Source extract:
Crowdsourcing, a term derived from the merging of ‘crowd’ and ‘outsourcing’, first came to prominence in 2006 and its use has grown rapidly in tandem with the growth of the online population. Crowdsourcing differs from outsourcing as knowledge, services or content are requested and obtained from an undefined collection of individuals rather than a specific individual or company as seen in outsourcing.
One of the earliest and best examples of crowdsourcing is wikipedia which is created by hundreds of unrelated writers and researchers. It would never have become the largest encyclopedia that ever existed without the owners of wikipedia empowering a crowd of unrelated individuals to create and moderate content on the site.
Another variation on the model is crowdfunding, as seen in sites like kickstarter, which has started growing exponentially in recent years. This also derives from the ‘power of the crowds model’ and has been hugely successful in getting projects off the ground that would never have seen the light of day had traditional funding methods been used.
Traditional Crowdsourcing Vs Crowdsourcing Design
Although the basic principle for crowdsourcing is more heads are better than one there is a big difference between crowdsourcing web design services and crowd sourcing knowledge, content or money from from multiple unrelated individuals. Crowdsourcing for web design and other design services (i.e. graphic design, branding, logos, furniture design, video, product design, print design etc) has a competition element whereby multiple designers submit draft designs for the same project before only one is selected for the paid work. Therefore, the final paid design is completed in the traditional manner whereby an individual or business has a contract with only one designer.

Task statement:
According to the crowdsourcing text above, why is the final paid design in a crowdsourced project completed in the traditional manner? Explain in one or two sentences.

Recorded data:
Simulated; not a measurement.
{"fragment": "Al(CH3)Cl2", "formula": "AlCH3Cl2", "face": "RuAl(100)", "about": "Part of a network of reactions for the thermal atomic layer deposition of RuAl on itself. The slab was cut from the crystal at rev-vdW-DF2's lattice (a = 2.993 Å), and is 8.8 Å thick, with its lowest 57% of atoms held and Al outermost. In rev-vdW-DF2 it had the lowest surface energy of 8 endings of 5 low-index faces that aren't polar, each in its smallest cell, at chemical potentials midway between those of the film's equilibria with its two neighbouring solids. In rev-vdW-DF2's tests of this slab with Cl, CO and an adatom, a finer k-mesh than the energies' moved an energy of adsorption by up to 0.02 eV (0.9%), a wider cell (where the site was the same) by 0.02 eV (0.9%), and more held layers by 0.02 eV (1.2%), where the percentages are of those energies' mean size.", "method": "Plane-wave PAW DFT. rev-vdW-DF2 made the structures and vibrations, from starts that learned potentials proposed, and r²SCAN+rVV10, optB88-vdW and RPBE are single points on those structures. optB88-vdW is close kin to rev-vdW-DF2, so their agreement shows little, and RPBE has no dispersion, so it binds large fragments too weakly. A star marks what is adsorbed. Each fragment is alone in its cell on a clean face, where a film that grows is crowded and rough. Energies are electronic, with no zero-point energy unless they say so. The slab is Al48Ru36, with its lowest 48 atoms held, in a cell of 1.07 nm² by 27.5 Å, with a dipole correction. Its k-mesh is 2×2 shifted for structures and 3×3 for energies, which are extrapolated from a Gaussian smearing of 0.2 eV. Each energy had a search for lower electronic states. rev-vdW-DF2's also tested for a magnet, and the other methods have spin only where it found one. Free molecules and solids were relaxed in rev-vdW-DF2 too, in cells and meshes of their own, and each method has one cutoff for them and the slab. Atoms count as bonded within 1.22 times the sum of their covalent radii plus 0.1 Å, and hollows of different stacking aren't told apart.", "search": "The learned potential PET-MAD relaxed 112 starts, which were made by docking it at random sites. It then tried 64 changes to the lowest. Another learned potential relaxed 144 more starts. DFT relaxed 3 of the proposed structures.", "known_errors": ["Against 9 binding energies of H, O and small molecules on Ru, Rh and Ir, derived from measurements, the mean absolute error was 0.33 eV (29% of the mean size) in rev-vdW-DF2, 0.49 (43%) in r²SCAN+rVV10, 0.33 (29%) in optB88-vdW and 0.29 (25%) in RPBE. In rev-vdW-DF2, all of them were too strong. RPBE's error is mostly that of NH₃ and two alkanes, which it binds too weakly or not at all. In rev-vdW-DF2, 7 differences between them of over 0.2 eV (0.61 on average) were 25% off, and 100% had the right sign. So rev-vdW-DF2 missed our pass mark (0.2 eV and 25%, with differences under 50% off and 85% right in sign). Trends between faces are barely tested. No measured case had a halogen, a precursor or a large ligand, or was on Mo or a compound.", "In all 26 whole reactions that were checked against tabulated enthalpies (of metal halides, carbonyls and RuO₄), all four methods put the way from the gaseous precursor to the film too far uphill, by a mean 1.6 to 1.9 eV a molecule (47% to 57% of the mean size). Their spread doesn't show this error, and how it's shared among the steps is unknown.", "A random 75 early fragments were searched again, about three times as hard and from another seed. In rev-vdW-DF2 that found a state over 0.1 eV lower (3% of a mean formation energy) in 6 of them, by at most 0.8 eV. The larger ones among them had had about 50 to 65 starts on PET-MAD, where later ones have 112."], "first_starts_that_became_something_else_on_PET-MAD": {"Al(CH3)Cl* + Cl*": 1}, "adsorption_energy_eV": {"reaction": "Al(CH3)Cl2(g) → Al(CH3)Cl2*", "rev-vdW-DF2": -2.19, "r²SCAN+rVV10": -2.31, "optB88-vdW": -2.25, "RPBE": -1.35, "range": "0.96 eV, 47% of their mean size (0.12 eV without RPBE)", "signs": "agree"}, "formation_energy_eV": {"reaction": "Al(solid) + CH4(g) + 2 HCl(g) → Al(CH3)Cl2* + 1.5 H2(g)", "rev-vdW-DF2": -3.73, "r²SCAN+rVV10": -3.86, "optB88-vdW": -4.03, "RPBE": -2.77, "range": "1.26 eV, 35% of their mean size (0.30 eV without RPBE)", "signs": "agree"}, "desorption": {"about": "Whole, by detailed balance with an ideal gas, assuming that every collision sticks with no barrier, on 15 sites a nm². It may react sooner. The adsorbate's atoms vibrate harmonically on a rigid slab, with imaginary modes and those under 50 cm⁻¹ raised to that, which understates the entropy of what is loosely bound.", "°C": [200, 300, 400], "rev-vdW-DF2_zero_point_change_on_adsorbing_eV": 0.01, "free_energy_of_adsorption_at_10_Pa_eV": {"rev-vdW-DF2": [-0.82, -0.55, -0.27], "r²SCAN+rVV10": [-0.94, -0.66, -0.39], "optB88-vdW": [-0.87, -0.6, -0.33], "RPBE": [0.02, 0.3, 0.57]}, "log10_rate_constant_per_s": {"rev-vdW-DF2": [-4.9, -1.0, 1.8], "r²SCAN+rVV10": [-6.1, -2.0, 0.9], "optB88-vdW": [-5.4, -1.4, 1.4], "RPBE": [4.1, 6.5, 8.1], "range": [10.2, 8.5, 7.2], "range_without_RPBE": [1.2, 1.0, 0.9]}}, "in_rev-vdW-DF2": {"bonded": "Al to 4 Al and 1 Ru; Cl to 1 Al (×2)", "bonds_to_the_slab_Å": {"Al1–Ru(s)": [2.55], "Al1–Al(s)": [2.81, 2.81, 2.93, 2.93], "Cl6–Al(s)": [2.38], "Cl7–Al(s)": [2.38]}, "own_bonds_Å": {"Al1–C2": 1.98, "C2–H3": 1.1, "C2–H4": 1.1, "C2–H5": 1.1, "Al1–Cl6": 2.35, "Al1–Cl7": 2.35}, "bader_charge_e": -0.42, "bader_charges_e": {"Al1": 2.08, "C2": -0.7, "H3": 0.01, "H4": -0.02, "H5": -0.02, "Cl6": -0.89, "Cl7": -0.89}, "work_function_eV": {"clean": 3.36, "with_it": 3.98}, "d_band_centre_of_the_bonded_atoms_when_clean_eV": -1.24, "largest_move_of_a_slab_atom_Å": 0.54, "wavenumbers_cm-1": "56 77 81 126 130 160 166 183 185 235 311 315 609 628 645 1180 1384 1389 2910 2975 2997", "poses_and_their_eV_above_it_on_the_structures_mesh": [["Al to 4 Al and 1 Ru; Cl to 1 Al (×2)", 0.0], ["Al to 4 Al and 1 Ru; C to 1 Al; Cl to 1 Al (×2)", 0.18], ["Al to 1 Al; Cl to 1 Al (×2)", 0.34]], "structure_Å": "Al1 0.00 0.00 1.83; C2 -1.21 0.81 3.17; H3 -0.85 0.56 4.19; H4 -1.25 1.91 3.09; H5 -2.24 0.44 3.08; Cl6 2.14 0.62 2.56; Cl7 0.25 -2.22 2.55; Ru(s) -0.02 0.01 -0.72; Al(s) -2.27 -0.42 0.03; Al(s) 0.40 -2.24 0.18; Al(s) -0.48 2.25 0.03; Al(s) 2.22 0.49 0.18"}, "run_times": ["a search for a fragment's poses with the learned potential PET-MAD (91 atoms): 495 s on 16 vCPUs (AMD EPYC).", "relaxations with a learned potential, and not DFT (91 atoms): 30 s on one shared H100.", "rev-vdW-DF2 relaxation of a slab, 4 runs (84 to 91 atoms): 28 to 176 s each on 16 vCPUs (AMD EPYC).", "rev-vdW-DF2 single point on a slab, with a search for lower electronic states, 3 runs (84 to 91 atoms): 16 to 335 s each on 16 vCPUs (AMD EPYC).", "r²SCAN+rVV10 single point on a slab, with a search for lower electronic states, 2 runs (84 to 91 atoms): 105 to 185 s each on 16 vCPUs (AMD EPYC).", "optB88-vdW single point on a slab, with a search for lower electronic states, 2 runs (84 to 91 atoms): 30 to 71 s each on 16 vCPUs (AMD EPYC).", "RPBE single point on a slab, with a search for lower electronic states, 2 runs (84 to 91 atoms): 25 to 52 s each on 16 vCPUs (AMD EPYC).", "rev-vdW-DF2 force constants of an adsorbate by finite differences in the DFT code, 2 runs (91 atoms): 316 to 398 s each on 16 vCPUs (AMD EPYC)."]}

Response area:
Crowdsourced design has a competition element: multiple designers submit drafts for the same project, but only one is selected for the paid work. The individual or business therefore ends up with a contract with a single designer.